Our aim must also be to encourage regional integration. The Middle East and North Africa region is one of the least integrated in the world. This lack of trade and economic integration hinders foreign investments and increases unemployment. To help pave the way for the necessary step-change, yesterday I chaired two regional initiatives in Rome: the 5+5 Ministerial meeting, which I presided over with my Tunisian colleague, and the Foromed. All the participants sent a clear message in favour of stronger linkages and fewer barriers across the region.
However, there is no country in Europe that is able, alone, to win all these challenges. Not even a country like Italy, in spite of its strong geographical and historic ties with the Mediterranean. Europe should speak with a single voice. This is the best way for Europe to safeguard its soft power and its reputation as a well-governed entity that attracts and can influence the Arab region. Italy counts on its partners to define and implement a cohesive European strategy in the Mediterranean.
Let me spend a few more words on the critical situation that Syria and the Syrian people are living through in these tragic hours. Military attacks have increased over the last few weeks, in particular after the veto against the Security Council Resolution. The situation is unacceptable. This horrible bloodshed must stop now. Italy and Germany have firmly condemned the repression by the Syrian authorities. We have deplored the brutal use of force, calling for an immediate end to the violence.
Unfortunately, our appeals have so far not been met by the Syrian leadership. So the international community must take stronger, coordinated action. I am in close contact with my EU, Arab, US and Turkish colleagues. And I can tell you that Italy is ready to support targeted EU and UN measures for a political and peaceful solution, including a joint UN-Arab League peacekeeping mission to observe the implementation of the cease-fire. The last UN General Assembly resolution also sent out a strong and timely signal.

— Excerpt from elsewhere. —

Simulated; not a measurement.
{"formula": "Bi2Te3", "space_group": "R-3m", "property": "one free layer's structure and bands, and the energy to peel it off the crystal", "method": {"name": "r²SCAN+rVV10, with HSE06 for the gap that is marked so", "program": "dft", "known_error": "In our tests its exfoliation energies lay within the wide scatter of measurements for three crystals and 35% under the one measurement for a fourth, the gaps of 11 monolayers were on average a fifth narrower than tunnelling spectra give on a substrate (which itself narrows them), and the ionisation energies of three dichalcogenides were within 0.15 eV of the usual values on a substrate, so that with the narrow gaps their affinities came out 0.4 to 0.6 eV too large, while wide-gap BN's ionisation energy was 1.5 eV too small. Those tests were all without HSE06."}, "notes": ["The layer's other figures leave out spin–orbit coupling.", "The shortest contact between the crystal's layers is Te–Te.", "The layer was relaxed with about 14 Å of vacuum between its images, keeping its symmetry, and wasn't tested for distortions or unstable vibrations. Its cell is converged to about 0.3% by its stress, with any steps made between relaxations in fixed cells.", "The space group and the ground state are the bulk crystal's, as are the sizes of the errors in the later notes, though their warnings about the method hold for the layer too.", "The remaining notes are on the crystal's structure and ground state.", "The ground state's two gaps alone don't show whether spin–orbit coupling has inverted the bands.", "Without spin–orbit coupling, the gap in r²SCAN+rVV10 of a compound of Pb, Bi or Po can be far wider than the real one, as it is in PbTe and Bi₂Te₃.", "With spin–orbit coupling a gap in r²SCAN+rVV10 is usually too narrow, unless the bands are inverted, so it needn't be nearer the real one than the gap without."], "caution": "Some of these results are doubtful; see the notes after them.", "structure": {"free_layer": {"layer_group_in_its_standard_setting": "p-3m1", "cell": {"a": 4.369, "b": 4.369, "gamma": 120.0}, "columns": ["element", "x", "y", "height_Å"], "atoms": [["Bi", 0.6667, 0.3333, -2.055], ["Bi", 0.3333, 0.6667, 2.055], ["Te", 0.3333, 0.6667, -3.773], ["Te", 0.0, 0.0, 0.0], ["Te", 0.6667, 0.3333, 3.773]], "relaxed_in": "r²SCAN+rVV10"}, "bulk_crystal": {"cell": {"a": 4.393, "c": 31.47}, "sites": [["Bi", "6c", 0, 0, 0.3982], ["Te", "3a", 0, 0, 0], ["Te", "6c", 0, 0, 0.2141]], "relaxed_in": "r²SCAN+rVV10", "starting_structure": "a measured one from the Crystallography Open Database"}}, "values": {"exfoliation_energy_meV_per_Å2": 18.8, "exfoliation_energy_meV_per_atom": 63, "layer_band_gap_eV": 1.3, "layer_gap_is_direct": false, "layer_least_direct_gap_eV": 1.5, "layer_valence_top_at": "a point 0.3 of the way from Γ to K", "layer_conduction_bottom_at": "Γ", "layer_band_gap_hse06_eV": 1.48, "layer_band_gap_with_spin_orbit_eV": 0.37, "layer_ionisation_energy_eV": 5.63, "layer_electron_affinity_eV": 4.33, "layer_magnetic_order": "none", "layer_thickness_between_outermost_nuclei_Å": 7.55, "layer_strain_when_freed_percent": -0.5, "layer_spacing_in_the_crystal_Å": 10.49, "shortest_contact_between_layers_Å": 3.92}, "ground_state": {"method": "r²SCAN+rVV10", "program": "dft", "energy_above_hull_meV_per_atom": 0, "magnetic_order": "none"}, "notes_on_the_results": {"notes": ["Where the edges lie is less sure than the gap, since other valleys may come close.", "In HSE06, by the DFT code, at the same positions and without spin–orbit coupling, the layer's gap is 1.48 eV, indirect by 0.24 eV. The crystal's gap in HSE06 is 0.86 eV.", "In the DFT code's r²SCAN+rVV10, the layer's gap is 0.37 eV with spin–orbit coupling and 1.30 eV without. The gaps alone don't show whether it has inverted the bands.", "The remaining notes are on the crystal's structure and ground state.", "Learned potentials relaxed some other structures of this formula and put them higher, and DFT didn't calculate them, so one may still be lower."]}, "run_times": {"this_property": ["r²SCAN+rVV10 single point, 8 runs (5 atoms): from 6 s (196 k-points) to 14 s (36 k-points, cell with vacuum) on 4 vCPUs, summing to 79 s.", "r²SCAN+rVV10 relaxation in a fixed cell, 3 runs (5 atoms, 49 k-points, cell with vacuum): from 22 s to 41 s (both of those: 3 steps) on 4 vCPUs (AMD EPYC), summing to 94 s.", "r²SCAN+rVV10 single point with band energies, 4 runs (5 atoms, 36 k-points, cell with vacuum): from 10 s to 29 s (both of those: bands at 41 k-points) on 4 vCPUs, summing to 70 s.", "HSE06 single point with band energies, 2 runs (5 atoms): 51 s (100 k-points, bands at 5 k-points) and 69 s (36 k-points, bands at 3 k-points, cell with vacuum) on 16 vCPUs.", "r²SCAN+rVV10+SOC single point with band energies, 2 runs (5 atoms, 25 k-points, cell with vacuum): 13 s (bands at 12 k-points) and 41 s (with a search for the band edges) on 16 vCPUs.", "Together these used 63 vCPU-minutes."]}}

Giving concrete signs of solidarity to the Syrian people is imperative. They are struggling for the right to live. They want freedom and security, and they are paying a terrible price for it. I attach great expectations to the meeting of the Friends of Syria scheduled for Friday in Tunis.
Ladies and Gentlemen,
Italy feels a great need for more Europe. If we had not succeeded in our epoch-making inventions, Europe – as a geographical location – would have continued to exist. However, in this globalised world, in which the actors are protagonists only when they are big enough to make a difference, the small states of a fragmented Europe would have been doomed to irrelevance. More Europe means that every member state should avoid pursuing narrow self-interested goals that run counter to the higher European ones.

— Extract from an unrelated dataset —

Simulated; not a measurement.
{"formula": "Ca2AsAt", "space_group": "R-3m", "property": "relaxed structure and formation energy", "method": {"name": "r²SCAN+rVV10", "program": "our DFT code", "known_error": "On compounds with a large volume per atom in our tests, it missed measured formation enthalpies by 0.06 eV per atom and volumes by 1.7% on average."}, "notes": ["A learned potential took the relaxation's first steps, and DFT finished it. No distortion of lower symmetry was looked for, except any that an order of spins or orbitals brings, so the crystal may be unstable against one.", "The values with spin–orbit coupling rest on a further run, with no atom moved. All the others leave it out. In our tests on six compounds, our DFT code and VASP differed by 0.01 eV per atom on average in the coupling's effect on the formation energy.", "The hull is built from a list of measured and predicted phases of these elements, in the same method. Most of those were relaxed by a learned potential and then loosely by DFT, which in a few left the potential's cell as it was.", "Our list of phases has no other structure of this formula, so none was compared.", "Nearly all the compounds of At from which the hull is built are copies of like elements' compounds, so a missing competing phase is likelier than usual.", "Spin–orbit coupling, left out unless a result names it, is strong in At. In our r²SCAN tests it raised four astatides' formation energies by 0.2 eV per At atom, lowered KAtF₄'s by as much, and narrowed the astatides' gaps by up to 0.9 eV.", "Astatine has no stable isotope, so this crystal is radioactive.", "The gap in r²SCAN+rVV10 is typically 20 to 30% too narrow, by our tests.", "With spin–orbit coupling a gap in r²SCAN+rVV10 is usually too narrow, so it needn't be nearer the real one than the gap without."], "structure": {"cell": {"a": 4.397, "c": 22.649}, "sites": [["Ca", "6c", 0, 0, 0.2703], ["As", "3a", 0, 0, 0], ["At", "3b", 0, 0, 0.5]], "relaxed_in": "r²SCAN+rVV10", "before_relaxation": {"source": "a guess, made by putting other elements into another crystal's structure, with its cell estimated from like compounds, by learned potentials and a fit to DFT's volumes", "space_group": "R-3m", "cell": {"a": 4.43, "c": 22.771}, "sites": [["Ca", "6c", 0, 0, 0.2711], ["As", "3a", 0, 0, 0], ["At", "3b", 0, 0, 0.5]]}}, "values": {"formation_energy_eV_per_atom": -1.546, "energy_above_hull_meV_per_atom": 0, "band_gap_eV": 1.9, "gap_is_direct": false, "least_direct_gap_eV": 2.23, "density_g_per_cm3": 4.8, "volume_Å3_per_atom": 31.6, "magnetic_order": "none", "formation_energy_with_spin_orbit_eV_per_atom": -1.487, "band_gap_with_spin_orbit_eV": 1.72, "least_direct_gap_with_spin_orbit_eV": 2.12, "dimensions_of_bonding": 3, "is_polar": false, "nearest_neighbours_Å": {"Ca–As": 2.91, "Ca–At": 3.46}, "neighbours": {"Ca": "3 As at 2.91 Å and 3 At at 3.46 Å [CaAs₃At₃ octahedron, angles 79 to 98°]", "As": "6 Ca at 2.91 Å", "At": "6 Ca at 3.46 Å"}, "shortest_distances_of_other_pairs_Å": {"Ca–Ca": 3.82}, "lowest_mixture_of_other_formulas": [{"formula": "Ca8As5At", "space_group": "I-4", "share_of_atoms": 0.5, "formation_energy_eV_per_atom": -1.416, "structure_is_by_analogy": true}, {"formula": "Ca3AsAt3", "space_group": "I4_132", "share_of_atoms": 0.5, "formation_energy_eV_per_atom": -1.584, "structure_is_by_analogy": true}], "energy_above_that_mixture_meV_per_atom": -46}, "notes_on_the_results": {"notes": ["Through its 3 As, Ca shares edges with 3 Ca, and corners with 9 Ca (Ca–As–Ca 98 to 180°). That count leaves out At.", "The formation energy is relative to fcc Ca, grey As and solid At₂ (a calculated form, as the solid has never been made).", "The relaxed crystal is itself among the listed phases, one built by analogy with a form of Ca₂AsI.", "No moments survive from a start with parallel spins.", "The band gap is indirect, from Γ to the zone-boundary point k = (0, 0.5, 1). The least direct gap lies at the zone-boundary point k = (0, 0.5, 1). Here k is in the reciprocal axes of the conventional cell."]}, "run_times": {"relaxation_and_ground_state": ["The learned potential PET-MAD, first guess at the structure, which DFT may not use (4 atoms): 10 s on 4 vCPUs (AMD EPYC).", "Our DFT code, r²SCAN+rVV10 single point, 3 runs (4 atoms): from 10 s (49 k-points) to 31 s (75 k-points, spin-polarised) on 4 vCPUs (Intel Xeon), summing to 57 s.", "Our DFT code, r²SCAN+rVV10 relaxation (4 atoms, 75 k-points, 9 steps): 53 s on 4 vCPUs (Intel Xeon).", "Our DFT code, r²SCAN+rVV10 single point with band energies, 2 runs (4 atoms, 81 k-points): 9 s (bands at 8 k-points) and 14 s (bands at 69 k-points) on 4 vCPUs (Intel Xeon).", "Our DFT code, r²SCAN+rVV10+SOC single point with band energies (4 atoms, 49 k-points, bands at 9 k-points): 32 s on 4 vCPUs (Intel Xeon).", "Our DFT code, r²SCAN+rVV10+SOC single point with band energies (4 atoms, 49 k-points, with a search for the band edges over many further k-points): 34 s on 16 vCPUs (Intel Xeon).", "Together these used 21 vCPU-minutes."]}}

I am confident. Europe’s crises have historically been overcome with a further advance in European integration. Europe, unlike clocks, does not advance at a regular pace. It grows, like children, in fits and starts. Hopefully, even the present crisis might provide the opportunity to complete the tasks too long delayed in the European agenda. It’s time to take strategic decisions to move forward, not to stop time. Even Oskar allowed himself to give up the tin drum and eventually grow because he recognised that freedom is found through decisions, not through standing still.
Europeans can continue to create their future together. Germany and Italy can inspire this creative process by taking on their special responsibilities as founding members of the European Union. It is in our core interest to protect and develop the epoch-making inventions that we have conceived and produced together.